Maybe I’m still a kid at heart, but to me it’s a miracle every time an airplane loaded with people and luggage lifts off the ground. But the crash of U.S. Airways Flight 1549 in the Hudson River yesterday is being viewed widely in terms of how much worse it could have been. And much of the credit is going to pilot Chesley B. “Sully” Sullenberger III for guiding the damaged Airbus A320 to the water as safely as he could.
Credit also goes to the ferry operators who helped people standing on the wings of the airplane as it sank into frigid water.
If you check the comments to the the story on our Web site, you’ll find mostly positive sentiments. That’s good news on a forum that often draws angry, vitriolic, even hateful comments, even on some benign stories. And to be sure, some arguments are brewing in the remarks. But mainly, they voicers are tripping over themselves to praise Sullenberger and the ferry crews.

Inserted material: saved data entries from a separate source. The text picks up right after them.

First-principles data

Compound & Case & Method & Remark & Result \\
\hline
monoclinic HfO2 & C at an interstitial site, total magnetic moment 1 μB for q = -3 and 0 μB for q = -4, metastable configuration at q = -3 & DD-r2SCAN & one charge is never the lowest (negative U); the same atoms are lower as another defect; an unsure charge correction; the host also self-traps holes; such values missed their lab check & vertical PL energy, valence band hole captured by the defect at q = -4 3.16 eV; Franck-Condon photoionization energy for hole release from charge -3 5.79 eV \\
clean (001)-oriented C54 TiSi2 surface & surface Si atom (bonded to 2 Si and 4 Ti, and to Pt of the adsorbate; level with the adsorbate-free surface's top heavy atom; one of 2 alike) beside reacted Pt(MeCp)Me3 (split into C3H9Pt (on Si and Ti) and C6H7 (on Ti)), adsorbed at an areal density of 0.64/nm² & RPBE ΔSCF on r2SCAN+rVV10 geometries & its lab check passed, but had no case like this; the thin slab distorts; the surface is metastable, as it has a lower form; other products may be lower & Si 2p3/2 core-level binding energy (CLBE, Fermi-level reference, aligned to one measured peak) 99.37 eV; Si 2p3/2 CLS relative to the substrate component 0.29 eV \\
the gas-phase reaction Hf(CH3O)3Cp + cyclo[CH2SiH2CH2SiH2] → Hf(CH2SiH2CH2SiH2(cyclo[CHCHCHCHCH]))(CH3O)3 & second reactant: a molecular model of a carbosilane ring of two Si; surface modeled: a low-k organosilicate & PBE0-D3(BJ)//ωB97X-D3(BJ) & not checked against measurements & heat of reaction ΔH at 298 K 31.5 kJ mol⁻¹ \\
ZrO2:Sc,F (antipolar Pbca, Sc = 6.25% of cations, F = 3.12% of anions) & cell and ions relaxed to zero stress, single Zr30Sc2O62F2 SQS cell & LDA & not checked against measurements & shortest axis of the pseudocubic unit cell 4.983 Å; b_pc (a_pc ≤ b_pc ≤ c_pc) 5.034 Å; max(a_pc, b_pc, c_pc) 5.205 Å \\
amorphous Si3N4 with 4.3 NH2 and 4.3 NH per nm² & reaction [C11H19O2]* + MoO2Cl2 → Cl* + [C11H19O2]MoO2Cl at a full inhibitor layer of 2,2,6,6-tetramethyl-3,5-heptanedione (enol) (bound by Hthd + NH2* → C11H19O2* + NH3; 1.7 per nm²), 1.16 nm² cell, gas at 10 Pa & transition-state theory on r2SCAN+rVV10 & not checked against measurements; from a constrained structure, not a true saddle; its edge-sharing tetrahedra may be unusually reactive; one patch of a glass that a learned potential made; the slab has a lower form; with estimated vibrations & log10 of the pre-exponential factor for the reaction from the adsorbed state in s⁻¹ at 400 °C 12.4; log10[k(400 °C)/s⁻¹] for the adsorbed precursor state reacting -12.5 \\
polar o-phase (Pca21) Hf0.5Zr0.5O2 (010) film with 8 layers of metal ions and vacuum on both sides & P_s along c, interleaved Hf and Zr atomic layers, double-sided H2O adsorption, 2 per side per 27 Å² cell & HSE06 on r2SCAN+rVV10 geometries & the same calculation in r2SCAN+rVV10 missed its lab check & E_surf (mean of both faces, relative to the crystal and free H2O at 0 K) -0.03 J/m2; mean H2O uptake energy per molecule, relative to the adsorbate-free film (negative if downhill) -1.540 eV \\
r-TiO2 (rutile phase) & (111)-oriented film, pseudomorphic on WO2, C2/c symmetry, axes of the ideal rutile cell with a ≤ b & PBEsol & the same calculation in r2SCAN+rVV10 missed its lab check; r2SCAN+rVV10 missed a lab check of how strain shifts anatase's soft mode; undoped rutile TiO2 comes out much too soft & soft TO mode frequency for E ∥ a 128 cm^-1; soft phonon frequency for polarization along b 128 cm^-1; ω_soft (E ∥ c) 94 cm^-1; soft-mode share of the a-axis lattice permittivity 0.12; soft-mode fraction of the ionic dielectric constant along b 0.12; fractional soft-mode contribution to ε_ion along c 0.29 \\
amorphous ternary oxide containing indium and zinc in a mole ratio of 5 to 1 & In atom (bonded to 4 O at 2.02 to 2.11 Å), quenched structure 1, no defects & r²SCAN & such values missed their lab check, which had only other elements; a learned potential made the glass; the sign means little, as η is near 1 & ¹¹⁵In NMR quadrupolar coupling parameter C_Q -155 MHz; asymmetry parameter of the nuclear quadrupole interaction 0.95 \\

BaTeO3 in C2/c, #15 by r²SCAN => mass per unit volume 5.50 g cm⁻³, cohesive energy of the solid 4.66 eV atom⁻¹
PbSnS2 in Pmc2_1, #26 by r2SCAN+rVV10 => mass per unit volume 6.42 g cm⁻³, energy relative to competing phases -2 meV/atom, cohesive energy of the solid 3.78 eV atom⁻¹ [experiment: PbSnS2 (teallite, Pnma): density 6.36 g/cm³]
TlTe4 in I4/mmm, #139 by r2SCAN+rVV10 => mass per unit volume 6.69 g cm⁻³, cohesive energy of the solid 2.49 eV atom⁻¹, DOS(E_F) 0.422 per eV per atom
LiRuAl2 in P4/mmm by r²SCAN => mass per unit volume 4.82 g cm⁻³, cohesive energy of the solid 4.29 eV atom⁻¹, DOS(E_F) 0.233 per eV per atom
Rb3TeF in Pm-3m, #221 by r²SCAN => mass per unit volume 3.97 g cm⁻³, energy relative to competing phases -40 meV/atom, cohesive energy of the solid 2.99 eV atom⁻¹
KBiF4 in R-3m, #166 by PBEsol => mass per unit volume 5.26 g cm⁻³
Zr2NbCN2 in P3m1 by PBEsol => mass per unit volume 7.53 g cm⁻³, DOS(E_F) 0.31 per eV per atom
Sr3Mg2Cu2P4 in P-3m1, #164 by PBE => mass per unit volume 3.85 g cm⁻³, energy relative to competing phases 9 meV/atom, cohesive energy of the solid 3.52 eV atom⁻¹
CuAsTe in Pnma, #62 by r²SCAN => mass per unit volume 5.96 g cm⁻³, energy relative to competing phases -13 meV/atom, cohesive energy of the solid 3.08 eV atom⁻¹, DOS(E_F) 0.18 per eV per atom
KGeI3 in Pna2_1, #33 by r2SCAN+rVV10 => mass per unit volume 4.22 g cm⁻³, energy relative to competing phases 9 meV/atom, cohesive energy of the solid 2.73 eV atom⁻¹
Ca3Au4Zn2Ga5 in Immm, #71 by r²SCAN => mass per unit volume 8.56 g cm⁻³, energy relative to competing phases 20 meV/atom, cohesive energy of the solid 3.21 eV atom⁻¹, DOS(E_F) 0.42 per eV per atom
SrHgAs2O7 in P-1 by r²SCAN => mass per unit volume 5.89 g cm⁻³, energy relative to competing phases -1 meV/atom, cohesive energy of the solid 4.20 eV atom⁻¹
{"compound": "H3O⁺-assisted hydrolysis of InCl2(H2O)–PH2 (a cluster mimicking InP) at the In–P bond in water", "system": "hydrolysis in 1 M etchant with 3 extra explicit solvent waters", "method": "ωB97M-V/SMD//B3LYP-D4", "remark": "this method missed its lab check; the metal has fewer neighbors than in many solids, so may react far more easily than its film; the metal may hold too few waters; ωB97M-V's barriers on metals are below measured ones", "gas-phase electronic component of the free-energy barrier at 25 °C [kJ mol⁻¹]": 17.5, "continuum solvation correction ΔΔG_solv to the free-energy barrier at 25 °C [kJ mol⁻¹]": -4.0, "ZPE correction to the activation free energy at 25 °C [kJ mol⁻¹]": 2.6, "thermal enthalpy correction to ΔG‡ (excluding ZPE) at 25 °C [kJ mol⁻¹]": -5.5, "entropic component of the activation free energy (−TΔS, 25 °C) [kJ mol⁻¹]": 68.1}
{"compound": "hydrolysis of the Ge–H bond in the germanium cluster model GeH2(GeH3)–H in aqueous solution", "system": "neat H₂O, direct path not via an adduct, 3 added explicit H₂O", "method": "ωB97M-V/SMD//B3LYP-D4", "remark": "this method missed its lab check; ωB97M-V's barriers for Ge and SiGe are far above those from measured etch rates", "gas-phase electronic component of the free-energy barrier at 25 °C [kJ mol⁻¹]": 186.5, "continuum solvation correction ΔΔG_solv to the free-energy barrier at 25 °C [kJ mol⁻¹]": -35.1, "ZPE correction to the activation free energy at 25 °C [kJ mol⁻¹]": -6.2, "thermal enthalpy correction to ΔG‡ (excluding ZPE) at 25 °C [kJ mol⁻¹]": -2.8, "entropic component of the activation free energy (−TΔS, 25 °C) [kJ mol⁻¹]": 46.9}
{"compound": "aqueous-phase reaction of H2O with Si(OH)2F-SiH3 (Si cluster model) that breaks the Si-Si bond", "system": "associative pathway in pure water, 3 extra explicit H2O", "method": "ωB97M-V/SMD//B3LYP-D4", "remark": "this method missed its lab check", "gas-phase electronic component of the free-energy barrier at 25 °C [kJ mol⁻¹]": 105.6, "continuum solvation correction ΔΔG_solv to the free-energy barrier at 25 °C [kJ mol⁻¹]": -62.8, "ZPE correction to the activation free energy at 25 °C [kJ mol⁻¹]": -0.7, "thermal enthalpy correction to ΔG‡ (excluding ZPE) at 25 °C [kJ mol⁻¹]": -1.0, "entropic component of the activation free energy (−TΔS, 25 °C) [kJ mol⁻¹]": 43.2}
{"compound": "HCl-induced splitting of Ga(OH)2(H2O)-NH2 (GaN model cluster) at its Ga–N bond under aqueous conditions", "system": "with 3 extra waters treated explicitly, 1 mol L⁻¹ preassembled etchant, metal first coordinates the incoming group", "method": "ωB97M-V/SMD//B3LYP-D4", "remark": "this method missed its lab check; the metal has fewer neighbors than in many solids, so may react far more easily than its film; the metal may hold too few waters; ωB97M-V's barriers on metals are below measured ones", "gas-phase electronic component of the free-energy barrier at 25 °C [kJ mol⁻¹]": 24.5, "continuum solvation correction ΔΔG_solv to the free-energy barrier at 25 °C [kJ mol⁻¹]": 24.1, "ZPE correction to the activation free energy at 25 °C [kJ mol⁻¹]": -8.2, "thermal enthalpy correction to ΔG‡ (excluding ZPE) at 25 °C [kJ mol⁻¹]": 0.0, "entropic component of the activation free energy (−TΔS, 25 °C) [kJ mol⁻¹]": -0.9}
{"compound": "aqueous-phase reaction in which the HO2⁻ anion oxidizes the Si-H bond of a SiH(SiH3)2-H cluster used to model silicon", "system": "1 further explicit water, etchant at 1 mol/L, multistep oxidation", "method": "ωB97M-V/SMD//B3LYP-D4", "remark": "this method missed its lab check; probably too high, as this functional overestimates saddles with a long O-O bond; with so few waters the separated reactants lie too high, so the etchant seems too reactive", "gas-phase electronic component of the free-energy barrier at 25 °C [kJ mol⁻¹]": -85.3, "continuum solvation correction ΔΔG_solv to the free-energy barrier at 25 °C [kJ mol⁻¹]": 112.1, "ZPE correction to the activation free energy at 25 °C [kJ mol⁻¹]": 0.5, "thermal enthalpy correction to ΔG‡ (excluding ZPE) at 25 °C [kJ mol⁻¹]": 0.9, "entropic component of the activation free energy (−TΔS, 25 °C) [kJ mol⁻¹]": 44.1}
{"compound": "the aqueous cleavage of the Si-H bond of SiH(SiH3)2-H (a cluster model of silicon) by OH⁻ with N(CH3)4⁺", "system": "3 further explicit waters, etchant at 1 mol/L, its parts already together, associative path", "method": "ωB97M-V/SMD//B3LYP-D4", "remark": "this method missed its lab check; rough, as its top isn't a saddle", "gas-phase electronic component of the free-energy barrier at 25 °C [kJ mol⁻¹]": -15.8, "continuum solvation correction ΔΔG_solv to the free-energy barrier at 25 °C [kJ mol⁻¹]": 36.0, "ZPE correction to the activation free energy at 25 °C [kJ mol⁻¹]": -3.3, "thermal enthalpy correction to ΔG‡ (excluding ZPE) at 25 °C [kJ mol⁻¹]": 2.4, "entropic component of the activation free energy (−TΔS, 25 °C) [kJ mol⁻¹]": 43.9}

orthorhombic In4Al2B2Sb5As3 (#44) / PBEsol (remark: doubtful: the cell and its end members may not have kept one structure) / In2AlBAs4–In2AlBSb4 mixing energy (Amm2 endmembers as reference) 56.42 meV/atom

Calculated properties

Calculations on Ta2O5 [No. 59] with r2SCAN yield an E_form of -3.10 eV per atom. In the lab, Ta2O5 (β) shows a formation enthalpy of -489 kcal/mol (powder, 298.15 K, combustion bomb calorimetry).
With WC, we obtain for a 2D slab of GeSb2Se2Te2 (+2.25% uniaxial strain along a shortest lattice vector, other dimensions held) a theoretical minimum direct band gap of 0.689 eV.
Calculations on HgZnSTe [No. 25] (-0.8% biaxial strain in the (001) plane) with PBE yield a longest center-to-vertex distance in the Te coordination polyhedron of 2.823 Å and an out-of-plane strain normal to (001) of 1.013 %.
Calculations on MoWRu4Co2 [No. 187] (+2% biaxial strain in the (0001) plane) with PET-OMat-S (machine-learned potential) yield a mean atomic volume of 14.1 A^3/atom.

One early comment that caught my attention was from someone who said he or she would fly on a plane flown by Sullenberger anytime. I noticed it because I know how easy it can be to fear flying altogether when you see the bizarre sight of a commercial jet half-submerged in gray water, despite the fact that flight remains a safe method of travel. (The last time people died in a commercial plane crash was when 49 perished in Kentucky two and a half years ago.)